Abstract

The mainly sub-basaltic paleodrainage of the Streatham Deep-Lead System covers >2500 km2 between the West Victorian Uplands and the Otway Basin, from which it is separated by a subsurface granite ridge. Five main tributaries flowed southwards into a series of grabens that host up to 140 m of fluvial coal-bearing sediments (Yaloak/Calivil Formation). The grabens were probably initially connected to the ocean (Otway Basin) through a western outlet; in the Eocene, the outlet shifted eastwards. Accumulation of the deep-lead sediments in the central grabens was controlled by synsedimentary subsidence along reactivated north-northwest Paleozoic and east-northeast Cretaceous faults. Fault movement occurred in the mid-Late Paleocene in the western depocentre, and Eocene in the central and eastern depocentres, and correlates well with tectonic activity in the eastern part of the Otway Basin.
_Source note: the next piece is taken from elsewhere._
0.8691, 0.1585, 0.9048], ["O", 0.5608, 0.6389, 0.7201], ["Ho", 0.1359, 0.6595, 0.9066], ["O", 0.6954, 0.8676, 0.8396], ["O", 0.5351, 0.816, 0.7785], ["O", 0.2872, 0.7846, 0.5557], ["Ta", 0.7332, 0.0257, 0.8222], ["O", 0.8007, 0.814, 0.6237], ["O", 0.0401, 0.5336, 0.8691], ["O", 0.7567, 0.4628, 0.5125], ["O", 0.8663, 0.0414, 0.663]]}, "definitions": "The barrier for holes is the channel's valence edge less the insulator's, and that for electrons is the insulator's conduction edge less the channel's. By our own rule, the glass's valence edge passes over one filled level for every 20 anions, which in oxides usually puts it 0.2 to 0.7 eV under the highest, and with nitrogen can put it further. Its conduction edge passes over up to as many empty levels that are spread over fewer than ten atoms.", "run_times": ["r²SCAN and HSE06 on the channel's crystal in our DFT code (8 atoms): 44 s on 16 vCPUs (Intel Xeon).", "melt, quench and vibrations of the glass with PET-MAD, 6 runs (96 atoms): 1,197 to 1,975 s each on 4 vCPUs (AMD EPYC).", "r²SCAN relaxation of the glass in our DFT code, 6 runs (96 atoms): 202 to 640 s each on 16 vCPUs (AMD EPYC, Intel Xeon).", "levels of the glass in our DFT code, once with HSE06 and twice with dielectric-dependent PBE0, 6 runs (96 atoms): 179 to 404 s each on 16 vCPUs (AMD EPYC, Intel Xeon).", "melt and quench of the insulator on the channel with PET-MAD, 10 runs (232 atoms): 652 to 1,073 s each on 16 vCPUs (AMD EPYC, Intel Xeon).", "r²SCAN relaxation of the stack in our DFT code, 10 runs (232 atoms): 427 to 1,250 s each on 16 vCPUs (AMD EPYC, Intel Xeon)."]}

Following an Early Oligocene hiatus, fluvial sedimentation and syndepositional faulting recommenced from the Late Oligocene to Late Miocene/Pliocene, concomitant with sediment deposition and faulting in deep leads to the north of the divide. A final period of compressional faulting in the latest Miocene – Early Pliocene uplifted some sections of the Streatham Deep-Lead System, before it was almost entirely covered by basalt lavas.